[REQUIRED WORK]: The lines below starting at the line containing "Task: estimate the MACE-MPA-0" and ending at the line containing "Bi4S3Te3 [Cm], +3%" are to be repeated exactly, with both ends kept and nothing else added.

[RECORD EXCERPTS Boundary: Start]

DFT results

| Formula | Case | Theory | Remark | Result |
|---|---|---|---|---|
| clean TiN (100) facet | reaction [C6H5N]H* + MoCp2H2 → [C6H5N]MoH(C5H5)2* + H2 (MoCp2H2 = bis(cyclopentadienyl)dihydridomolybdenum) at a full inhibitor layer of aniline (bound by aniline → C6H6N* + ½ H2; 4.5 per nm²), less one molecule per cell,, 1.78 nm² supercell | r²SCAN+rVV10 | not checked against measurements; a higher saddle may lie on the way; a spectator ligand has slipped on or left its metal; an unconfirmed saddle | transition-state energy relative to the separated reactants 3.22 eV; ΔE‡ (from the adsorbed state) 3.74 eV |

[RECORD EXCERPTS Boundary: End]
[RECORD EXCERPTS Boundary: Start]

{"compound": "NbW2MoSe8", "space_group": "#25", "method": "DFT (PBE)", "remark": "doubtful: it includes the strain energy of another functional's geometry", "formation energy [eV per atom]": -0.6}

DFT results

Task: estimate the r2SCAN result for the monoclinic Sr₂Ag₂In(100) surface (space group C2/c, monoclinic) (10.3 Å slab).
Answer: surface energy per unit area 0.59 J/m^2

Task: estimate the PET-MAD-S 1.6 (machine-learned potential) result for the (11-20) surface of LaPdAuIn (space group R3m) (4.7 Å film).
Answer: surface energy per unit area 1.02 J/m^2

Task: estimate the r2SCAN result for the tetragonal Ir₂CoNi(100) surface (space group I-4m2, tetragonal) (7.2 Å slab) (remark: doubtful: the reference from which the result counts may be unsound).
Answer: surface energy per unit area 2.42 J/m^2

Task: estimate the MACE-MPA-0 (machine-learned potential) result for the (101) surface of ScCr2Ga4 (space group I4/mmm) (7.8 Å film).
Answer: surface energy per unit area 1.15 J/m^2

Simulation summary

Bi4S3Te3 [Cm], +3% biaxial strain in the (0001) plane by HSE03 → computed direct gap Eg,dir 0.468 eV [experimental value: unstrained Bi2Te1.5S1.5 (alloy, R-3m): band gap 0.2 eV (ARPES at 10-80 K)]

[RECORD EXCERPTS Boundary: End]
[RECORD EXCERPTS Boundary: Start]

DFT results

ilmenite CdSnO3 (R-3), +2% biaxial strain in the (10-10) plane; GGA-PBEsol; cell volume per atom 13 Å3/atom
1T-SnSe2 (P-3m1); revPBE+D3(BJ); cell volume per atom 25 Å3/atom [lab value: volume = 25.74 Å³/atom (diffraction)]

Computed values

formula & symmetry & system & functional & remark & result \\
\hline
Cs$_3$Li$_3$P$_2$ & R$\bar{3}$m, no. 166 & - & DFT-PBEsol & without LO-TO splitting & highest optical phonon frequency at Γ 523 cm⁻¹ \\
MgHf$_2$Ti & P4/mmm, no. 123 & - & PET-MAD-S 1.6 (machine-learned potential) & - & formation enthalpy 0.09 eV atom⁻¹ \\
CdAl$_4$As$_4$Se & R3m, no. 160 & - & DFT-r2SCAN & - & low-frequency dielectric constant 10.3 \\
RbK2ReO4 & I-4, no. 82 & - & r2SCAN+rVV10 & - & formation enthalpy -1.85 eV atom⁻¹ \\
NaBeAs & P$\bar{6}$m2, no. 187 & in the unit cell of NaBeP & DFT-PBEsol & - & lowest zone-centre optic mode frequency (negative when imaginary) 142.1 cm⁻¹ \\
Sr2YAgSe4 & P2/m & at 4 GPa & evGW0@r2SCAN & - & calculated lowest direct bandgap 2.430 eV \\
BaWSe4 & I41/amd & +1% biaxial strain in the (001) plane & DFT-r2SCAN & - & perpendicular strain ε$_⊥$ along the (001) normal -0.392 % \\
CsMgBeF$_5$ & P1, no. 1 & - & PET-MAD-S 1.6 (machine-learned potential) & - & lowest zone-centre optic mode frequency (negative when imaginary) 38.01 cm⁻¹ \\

[RECORD EXCERPTS Boundary: End]

[SOLUTION]:
Task: estimate the MACE-MPA-0 (machine-learned potential) result for the (101) surface of ScCr2Ga4 (space group I4/mmm) (7.8 Å film).
Answer: surface energy per unit area 1.15 J/m^2

Simulation summary

Bi4S3Te3 [Cm], +3% biaxial strain in the (0001) plane by HSE03 → computed direct gap Eg,dir 0.468 eV [experimental value: unstrained Bi2Te1.5S1.5 (alloy, R-3m): band gap 0.2 eV (ARPES at 10-80 K)]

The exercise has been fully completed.